The modern Arabic term for “government,” ḥukūmah (Tk., hukûmet; Pers., ḥukūmat) is commonly distinguished from dawlah (state). As in European usage, government is understood as the group of individuals who exercise the authority of the state. ḥukūmah in this sense is a nineteenth-century neologism, adopted as Muslims became increasingly aware of and interested in European forms of government.

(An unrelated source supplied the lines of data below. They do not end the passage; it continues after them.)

Computed values

orthorhombic AlGa₃NP₃ (space group Pmm2) / r2SCAN+rVV10 / orientationally averaged effective hole mass (harmonic average): 0.262 m₀
tetragonal Cu₂NaS₄V (space group P4̄2m), [110] axis strained uniaxially by +1.2% / LDA (remark: doubtful) / orientationally averaged effective hole mass (harmonic average): 0.803 m₀
orthorhombic Ag₂S₃Ti (space group Cmc2₁) / r²SCAN / orientationally averaged effective hole mass (harmonic average): 0.700 m₀
trigonal GeInS₃ (space group P3̄1m) / PBEsol+D3(BJ) / orientationally averaged effective hole mass (harmonic average): 0.689 m₀
orthorhombic CsKS (space group Pnma), constrained to the RbKS lattice / GGA-PBEsol (remark: doubtful) / orientationally averaged effective hole mass (harmonic average): 1.364 m₀
monoclinic C₄H₁₀Cl₂N₁₀Zn (space group C2/c), 12 GPa / rVV10 (remark: doubtful) / orientationally averaged effective hole mass (harmonic average): 3.147 m₀
rhombohedral BaO₈P₂Pb₂ (space group R3m) / LDA / orientationally averaged effective hole mass (harmonic average): 2.030 m₀
tetragonal GeMoN₄Na₂ (space group I4̄) / r2SCAN-L / orientationally averaged effective hole mass (harmonic average): 2.045 m₀
Cu2BiSbS2F4 (space group Amm2) / r²SCAN / orientationally averaged effective hole mass (harmonic average): 2.621 m₀ / 50th-percentile optical transition energy: 5.567 eV
orthorhombic F₃PTe (space group Pmn2₁), 8 GPa / AK13 / orientationally averaged effective hole mass (harmonic average): 0.924 m₀
monoclinic MgO₈Te₂Zn (space group P2) / GGA-PBEsol (remark: doubtful) / orientationally averaged effective hole mass (harmonic average): 4.664 m₀
C6H4INO2 (space group P-1), at 1.5 GPa / HSE06+D3 (remark: doubtful: two programs disagree under rVV10) / orientationally averaged effective hole mass (harmonic average): 1.371 m₀
orthorhombic CaMgO₆Ti₂ (space group Pmn2₁) / r²SCAN / orientationally averaged effective hole mass (harmonic average): 0.869 m₀
monoclinic C₈H₂Cl₄O₄ (space group C2/m), 3 GPa / r2SCAN+rVV10 (remark: doubtful) / orientationally averaged effective hole mass (harmonic average): 3.597 m₀
MgI2, sheet / WC / orientationally averaged effective hole mass (harmonic average): 0.612 m₀
LiZnCdGaSe4 (space group I-4), +2.25% biaxial strain in the (110) plane / mTASK / orientationally averaged effective hole mass (harmonic average): 0.502 m₀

In classical Arabic usage, the term ḥukūmah had the broad sense of adjudication; along with other words derived from the root ḥ-k-m, it referred to the dispensation of justice, whether by an arbitrator, judge, or the ruler himself. Government in the narrow sense was referred to as wilāyah (from the primary meaning of closeness to something, hence administration or government), sulṭān (power), or imārah (from an Arabic root having to do with command). By the eleventh century, the word ḥukūmah had begun to take on a stronger political connotation and was used to refer to the function of hakīm (provincial governor). Although the earlier judicial sense of the word was not lost, its special connection with governance became more pronounced in Ottoman times. By the late eighteenth century, it was used not only in the narrow sense of governorship, but with the more general meaning of administration, rule, and political authority. It was this general political sense of the term that allowed Turkish and Arabic writers in the nineteenth century to employ it in distinguishing between the various forms of government. For example, the encyclopedist Buṭrus al-Bustānī (1819–1883) refers to the democratic government (ḥukūmahdīmuqrāṭiyah) that Cromwell failed to establish in England; other examples include ḥukūmaharistuqrāṭiyah, ḥukūmatfyudāl (used to describe government in prerevolutionary France), ḥukūmahmuqayyadah (limited, i.e., constitutional, government), and ḥukūmat al-shaʿb bi-al-shaʿb (republic, i.e., government of the people by the people).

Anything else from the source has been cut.